When Parmenides met Socrates
Parmenides clearly had an influence on Plato. The assertion that we live in a world of appearances, which gives the illusion of change and difference that Parmenides thinks are impossible, makes its way into Plato’s sensible world of phenomena, while the concept of a higher metaphysical reality- the world of Ideas, is somewhat similar to Being, which is eternal, unchanging, and singular, although I suspect more encompassing.
The story goes that a young Socrates met an older Parmenides and his student Zeno, when they visited Athens. Almost immediately, they got to talking about Parmenides’s ideas on Being, with Parmenides asserting the unity of Being, while Zeno denied its plurality. The young Socrates, instead, asserted both absolute Ideas and sensible things that take part in those Ideas. Parmenides pokes many holes in the Platonic concept, but he still seems fond of it and of the young man. Meanwhile, it strikes me as a better concept.
Again, what Parmenides says, as I understand him, is that there is nothing outside of Being, because anything else would be non-being and it is impossible to conceive of non-being. So the change, plurality, and difference that we see in the world around us are illusory- delusions of the average man. Frankly, I can understand this only in the most abstract sense: everything is, and so nothing is not. However, even just saying that Being is and it is unified seems to imply two different things: unity and being. Already I’m flunking out of the Eleatic school. Also, things still seem to pass in and out of being, which I have trouble accepting as illusion. Finally, Parmenides seems to imply (although Plato gave us the concept) something like eternal unified time. This is why Karl Popper told Einstein that “block time” reminded him of Parmenides. But, that’s a whole other kettle of fish.
In a sense, Plato “works” for me where Parmenides doesn’t. The distinction, as I see it, is that Parmenides asserts that nothing can exist outside of Being, which is itself neither matter nor thought, while Socrates has to assert at least two different kinds of “being”: that of Ideas or Forms, and that of sensible things. Certainly, the world of sensible things is lower and lesser, but it’s not non-existent. I feel that, if we accept Parmenides’s idea that only Being exists, we have to accept that the world of appearances does not exist (or just that our sense of it is totally wrong) and that all ideas are one, which is Being. As Woody Allen might say, if the sensible world doesn’t exist, at the very least it screws up our dinner plans.
Parmenides points out several problems with the theory of a world of Ideas, not the least of which is that we would seemingly have no direct access to it. We only have access to specific and relational things, but the Ideas are absolute and not relative, and therefore seem to require us to think something that doesn’t exist in our world. Since we can’t, we can’t really grasp the Ideas mentally. But, certainly we can come close, right?

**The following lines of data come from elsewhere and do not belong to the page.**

O 5.658 6.124 21.699
O 11.171 7.38 21.726
O 8.778 6.97 21.816
Al 2.722 2.388 21.876
Al 1.402 6.617 21.936
O 3.449 0.654 22.021
O 3.513 8.992 22.001
O 6.266 11.528 21.995
O 4.568 3.296 22.064
O 6.244 8.51 22.11
O 0.961 1.898 22.325
O 7.26 4.203 22.344
Al 7.076 6.976 22.285
O 8.82 1.664 22.58
O 8.498 10.332 22.679
Al 4.907 0.602 23.067
Al 10.038 7.095 23.059
Al 6.76 9.865 23.114
O 11.263 10.884 23.156
O 2.574 3.248 23.5
O 1.722 6.701 23.599
Al 4.295 3.457 23.813
Al 3.851 9.064 23.756
O 5.11 10.376 23.872
O 7.397 6.431 23.953
Al 9.753 10.242 23.978
Al 0.895 2.686 24.053
Al 7.113 4.576 24.105
O 10.382 5.775 24.233
O 10 8.447 24.181
O 4.826 1.827 24.321
Al 8.862 1.824 24.294
O 10.289 2.885 24.442
O 4.44 7.596 24.38
O 5.306 4.767 24.525
O 7.37 2.751 24.587
O 2.581 10.004 24.638
Al 1.042 10.901 24.555
Al 12.13 5.911 24.727
O 7.137 9.112 24.839
O 9.017 11.558 25.008
O 1.313 1.221 25.054
O 0.873 4.227 25.188
Al 9.932 4.394 25.402
Al 4.903 6.335 25.427
Al 7.645 7.46 25.371
O 11.213 10.058 25.586
O 8.153 4.706 25.685
Al 10.723 8.243 25.941
Al 5.164 1.465 26.061
O 12.019 6.962 26.149
O 6.569 11.726 26.196
Al 7.295 3.235 26.342
Al 6.416 9.965 26.272
O 9.049 7.625 26.408
Al 3.24 10.126 26.36
O 3.719 0.558 26.458
O 6.338 6.877 26.467
O 2.766 3.072 26.652
O 3.775 5.863 26.71
Al 8.384 11.67 26.747
Al 2.119 1.419 26.754
O 5.639 2.982 26.831
O 8.496 2.14 26.945
Al 0.919 3.82 26.962
O 2.758 8.49 26.968
O 4.876 9.585 26.967
O 10.454 4.041 27.059
O 1.691 10.949 27.229
Al 2.152 6.81 27.263
O 7.907 9.948 27.333
Al 11.258 10.562 27.432
O 11.94 2.149 27.5
Al 3.487 4.321 27.592
O 9.978 11.732 27.589
O 10.71 8.895 27.661
Al 10.14 2.264 27.77
O 1.792 5.064 27.871
Al 8.979 8.65 27.935
Relaxed structures: amorphous Ge32Sb29Te29Se10

A learned potential made each cell by melting and quenching, and DFT then relaxed it at 0 K.

A cell of the glass, with its volume free (Ge31Sb28Se10Te28), relaxed in r2SCAN+rVV10:
97
Lattice="14.3864 0 0 0 14.3864 0 0 0 14.3864" pbc="T T T"
Ge 12.91 5.786 0.17
Sb 8.22 13.524 0.199
Sb 9.987 8.196 0.361
Se 0.568 4.581 0.542
Sb 11.109 13.296 0.709
Ge 7.839 9.644 0.822
Te 0.839 0.268 0.876
Ge 3.3 2.348 1.087
Sb 8.847 4.38 1.241
Sb 4.102 11.161 1.419
Sb 8.071 1.522 1.847
Se 4.744 0.463 1.888
Te 4.875 4.519 1.904
Sb 6.39 7.814 2.018
Sb 11.056 1.447 2.124
Ge 7.889 11.738 2.193
Ge 1.929 12.664 2.206
Te 14.2 11.078 2.328
Sb 2.88 7.51 2.5
Te 11.831 5.749 2.629
Ge 1.359 5.297 2.695
Sb 11.432 8.748 2.825
Ge 14.217 1.642 3.035
Te 10.451 11.791 3.109
Ge 8.009 6.06 3.234
Te 2.304 2.971 3.666
Ge 1.159 9.254 3.686
Sb 5.609 11.714 3.821
Ge 13.896 5.779 4.267
Ge 5.904 9.092 4.297
Ge 9.536 7.671 4.408
Sb 7.817 0.246 4.498
Ge 1.894 13.14 4.617
Se 14.114 14.208 4.699
Sb 5.993 5.039 4.762
Sb 10.655 0.694 4.916
Te 3.779 0.486 5.25
Sb 3.891 7.587 5.232
Ge 7.458 2.76 5.398
Te 10.011 3.455 5.432
Te 2.686 10.596 5.371
Te 14.05 8.041 5.504
Ge 7.961 9.074 5.659
Te 13.617 3.73 5.85
Te 9.266 11.225 6.122
Se 10.606 6.874 6.44
Te 3.127 4.014 7.417
Ge 8.619 7.642 7.585
Sb 7.987 13.927 7.639
Te 0.288 0.926 7.668
Ge 2.961 1.261 7.733
Te 6.801 5.777 7.802
Te 6.715 2.125 7.913
Sb 5.26 12.985 7.925
Sb 0.509 5.018 8.049
Sb 5.727 10.135 8.157
Ge 8.974 3.757 8.538
Se 10.781 1.535 8.852
Te 2.086 11.602 8.979
Te 2.774 7.592 9.07
Se 11.616 5.061 9.17
Te 13.447 9.008 9.225
Sb 12.685 13.15 9.331
Ge 0.26 2.786 9.493
Sb 8.137 11.117 9.478
Ge 9.198 8.686 9.841
Ge 4.334 3.522 9.989
Ge 3.824 9.839 10.013
Ge 9.121 0.271 10.189
Ge 12.247 2.951 10.181
Ge 14.275 11.241 10.335
Te 5.27 14.114 10.508
Ge 2.532 14.373 10.452
Sb 4.754 6.249 10.56
Ge 11.474 8.519 10.836
Se 8.606 4.158 11.091
Te 10.544 12.563 11.124
Ge 12.008 6.167 11.272
Te 2.106 2.735 11.418
Se 14.37 5.691 11.405
Ge 1.041 7.914 11.467
Te 13.857 0.011 11.6
Te 7.953 7.516 11.841
Se 7.381 11.516 11.979
Sb 8.582 1.947 12.41
Se 2.747 12.881 12.598
Te 5.703 2.486 12.816
Te 11.786 2.647 12.752
Sb 3.961 9.572 12.811
Sb 0.215 12.052 12.95
Te 3.276 6.817 13.023
Ge 6.691 9.499 12.996
Ge 10.767 5.093 13.179
Sb 11.815 9.831 13.175
Sb 6.481 4.969 13.986
Te 13.943 8.251 14.195
Sb 5.052 13.397 14.153

A cell of the glass, with its volume free (Ge33Sb30Se10Te30), relaxed in r2SCAN+rVV10:
103
Lattice="14.6416 0 0 0 14.6416 0 0 0 14.6416" pbc="T T T"
Se 8.982 7.282 0.182
Te 5.582 13.871 0.397
Ge 4.57 1.609 0.491
Te 1.836 11.968 0.64
Sb 6.999 4.253 0.677
Sb 2.952 5.597 0.849
Ge 5.531 6.492 0.781
Sb 2.418 8.499 0.798
Sb 6.186 10.214 1.048
Sb 11.286 7.656 1.373
Sb 0.744 0.219 1.612
Te 12.583 11.868 1.602
Se 11.012 4.004 1.752
Ge 7.296 7.897 1.83
Te 0.225 3.076 2.258
Ge 3.934 12.81 2.337
Te 0.066 7.917 2.37
Ge 5.053 3.053 2.456
Sb 10.185 0.231 2.733
Ge 12.198 2.069 2.739
Ge 8.806 4.253 2.987
Sb 10.13 9.723 3.021
Se 2.751 0.145 3.255
Te 4.403 9.516 3.254
Ge 2.607 3.304 3.57
Sb 14.196 10.359 3.582
Te 7.681 12.054 3.715
Te 2.989 5.958 4.033
Ge 8.299 8.093 4.033
Ge 6.29 1.663 4.145
Ge 8.76 1.989 4.143
Ge 5.599 5.329 4.46
Sb 11.455 13.175 4.708
Te 14.184 13.963 4.673
Te 13.282 5.313 4.815
Sb 5.613 13.764 4.876
Ge 9.058 5.931 5.036
Ge 12.216 2.921 5.069
Sb 6.523 9.783 5.141
Sb 11.904 9.45 5.212
Ge 11.349 6.843 5.741
Se 5.633 3.26 5.9
Ge 14.121 1.601 6.023
Te 1.987 2.418 6.091
Sb 9.944 2.736 6.425
Ge 0.402 9.688 6.373
Ge 7.738 13.781 6.592
Se 5.487 6.926 6.717
Sb 1.227 5.482 6.807
Te 3 10.412 7.074
Sb 2.972 13.268 7.238
Sb 10.713 14.375 7.226
Ge 7.752 6.174 7.268
Se 0.297 7.775 7.895
Sb 11.093 11.475 7.907
Ge 13.729 11.109 8.061
Ge 3.635 5.892 8.159
Ge 11.1 7.108 8.23
Te 8.817 8.414 8.183
Te 7.35 1.228 8.281
Ge 4.582 1.574 8.289
Te 6.862 11.855 8.298
Sb 13.254 0.763 8.419
Sb 14.355 4.138 8.928
Sb 0.463 13.264 8.876
Te 10.663 4.711 9.35
Ge 4.625 12.833 9.37
Sb 7.609 4.468 9.451
Ge 2.092 9.665 9.604
Te 4.638 3.974 9.654
Ge 8.892 14.001 9.692
Se 3.474 7.563 10.026
Ge 12.518 7.91 10.122
Te 1.492 2.591 10.453
Sb 13.574 10.274 10.606
Ge 14.131 6.083 10.72
Sb 11.144 11.89 10.747
Te 4.571 0.385 10.796
Te 10.41 1.307 10.998
Te 3.989 11.022 11.13
Sb 13.729 1.373 11.493
Te 7.18 6.316 11.509
Sb 8.748 10.436 11.58
Ge 1.671 6.809 11.664
Sb 0.113 13.292 11.775
Se 10.871 7.902 11.895
Sb 7.735 2.137 11.973
Ge 10.735 5.486 11.964
Te 7.638 13.107 11.953
Te 13.15 4.813 12.828
Se 2.893 5.201 12.807
Sb 2.841 13.402 12.941
Ge 8.571 4.566 12.955
Te 1.029 8.927 13.009
Ge 10.169 13.884 13.037
Se 5.404 3.064 13.368
Te 5.264 8.454 13.611
Te 2.152 1.466 14.04
Ge 10.759 2.797 14.085
Te 12.695 0.885 14.339
Sb 12.063 9.9 14.28
Te 9.442 11.011 14.275
Te 8.647 1.117 14.525

A cell of the glass, with its volume free (Ge31Sb28Se10Te28), relaxed in r2SCAN+rVV10:
97
Lattice="14.3271 0 0 0 14.3271 0 0 0 14.3271" pbc="T T T"
Sb 1.739 13.447 0.198
Sb 10.152 3.718 0.502
Sb 13.257 9.106 0.547
Te 13.525 6.26 0.644
Te 1.726 9.352 0.737
Te 5.308 0.901 0.939
Te 14.032 2.683 0.897
Te 3.328 4.949 0.97
Ge 10.597 14.243 1.118
Te 13.036 13.028 1.251
Sb 5.676 11.558 1.363
Te 7.821 4.714 1.894
Te 5.308 8.702 1.934
Ge 9.804 12.021 1.939
Ge 1.866 3.152 2.232
Sb 2.914 0.603 2.469
Se 10.633 1.599 2.871
Te 10.259 7.276 3.013
Se 7.634 12.209 3.019
Sb 3.495 11.865 3.326
Sb 7.618 2.332 3.396
Sb 4.788 5.655 3.409
Sb 12.456 8.937 3.432
Sb 14.074 0.069 3.59
Ge 8.11 8.926 3.628
Sb 1.591 7.97 3.966
Ge 3.916 9.336 4.085
Sb 11.34 11.473 4.06
Te 4.942 3.008 4.409
Ge 1.101 4.116 4.373
Te 12.837 4.662 4.362
Te 0.542 12.013 4.942
Sb 11.527 0.37 5.083
Se 7.299 7.077 5.122
Sb 5.073 13.456 5.138
Ge 9.363 10.28 5.428
Sb 2.71 5.902 5.524
Te 8.951 3.356 5.784
Te 1.05 1.974 5.913
Ge 12.805 2.605 6.049
Sb 13.925 8.759 6.047
Ge 4.981 9.436 6.35
Sb 9.5 6.371 6.464
Ge 6.138 11.643 6.819
Sb 8.652 12.481 6.756
Ge 6.433 3.601 6.924
Se 3.234 14.036 6.914
Se 2.749 10.153 7.161
Se 6.485 1.184 7.346
Te 10.659 8.976 7.294
Sb 14.315 6.175 7.381
Sb 5.36 7.024 7.523
Se 12.616 13.4 7.511
Sb 0.846 12.627 7.745
Te 3.361 3.648 8.204
Ge 12.934 3.038 8.521
Ge 4.447 1.017 8.754
Sb 9.442 1.401 8.81
Sb 11.771 5.455 8.847
Sb 7.925 6.9 8.913
Te 13.841 9.812 9.168
Sb 9.588 11.497 9.322
Ge 1.042 3.092 9.386
Ge 1.098 7.597 9.352
Te 5.404 12.176 9.389
Ge 3.447 10.366 9.456
Sb 12.152 0.658 9.609
Ge 3.664 7.907 9.578
Te 7.131 4.305 9.725
Sb 7.215 9.896 9.723
Te 1.483 0.537 9.996
Ge 9.659 3.504 10.633
Te 8.33 13.851 10.554
Ge 4.212 4.479 10.773
Se 10.959 8.436 11.225
Sb 1.768 11.266 11.348
Ge 12.215 6.262 11.431
Ge 0.327 6.94 11.58
Se 4.821 2.241 11.663
Te 1.318 4.411 11.763
Ge 13.04 9.663 11.875
Ge 13.902 0.188 11.962
Te 4.142 7.482 12.137
Te 12.045 2.282 12.404
Ge 6.383 9.929 12.392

A more interesting problem that Parmenides points out about a world of Ideas outside of the sensible is that we couldn’t think something that is not real, which is actually very profound. Jaybird and Freddie’s illuminating discussion of the moral fabric of the universe is very much a discussion of this issue. I’m not sure at all that Parmenides even has the concept of imagining something unreal however, which is strange because he has the concept of illusions.
According to Plato, the world of ideas is different and separate from the sensible world. Take, for example, the idea “2+2=4”. This idea is eternal and unchanging, in spite of the fact that any physical thing that might take part in the idea (four apples for example) will eventually decay and disappear. Two plus two will always equal four. As an idea, it never came into being (two plus two always equaled four), nor will it cease to be. Moreover, the purely mathematical idea has no physical existence, but is grasped (imperfectly) through the mind. As a math professor I knew liked to put it, and drove the students nuts doing so: “in the physical world, there is no such thing as a line”.
In ordering the world, we make use of all sorts of ideas, which Plato calls the Forms, and we might just call abstract concepts. During an average moment in the world, we are flooded by a mass of sensory data, which our mind organizes immediately in terms of underlying concepts. When I look at the lawn, I know it’s green because I have a concept of “Greenness” that is unchanging and which all green things “take part in”. I know the tree outside is tall because my mind has access to the concept of “tallness”, I know my wife is beautiful because I have access to “Beauty”, and so forth. If I didn’t have these categories to organize my perception, I would be lost in a flood of random information.
For Plato, the realm of the Forms, or the “absolute essences” is separate from the physical world; there is a division between matter and thought. Philosophy requires us to turn away from the world of appearances to the world of Ideas. Ultimately, he sees this as the soul’s movement towards God.
I think Plato sees the world of Forms as a higher level of reality, but I don’t think he sees the sensible world as non-existent, even if it is a misleading world of illusion.
When he says the sensible world takes part in the Forms, I envision something like a mirror pointed at the sun, which takes part in the sun’s light and reflects it outwards, but is not, itself, the sun. The world of sensible things reflects the light of the Forms, while not being perfect copies of the Forms.
When we start talking about a physical world that blooms forth and withers away and a divine realm of Ideas (elsewhere called the Logos) that is the eternal and unchanging realm of God, the parallels between Greek and Hebrew thought become interesting. A religious way of looking at this might be to see this particular world-moment as an era of parallel revelation that changed the order of being for mankind. A secular viewpoint would have to see it as being, nevertheless, a conceptual leap forward that enabled later abstract thought- especially mathematical and philosophical- to hit the ground running.
1. Here I was using Plato’s dialogue Parmenides, although I might have strayed from it a bit.
2. Naturally, then, I’d like to get to Republic/Timaeus/Critas next. I think I’ll do them a bit out of order though, in order to give more time to The Republic, which is sort of a big deal, as they say.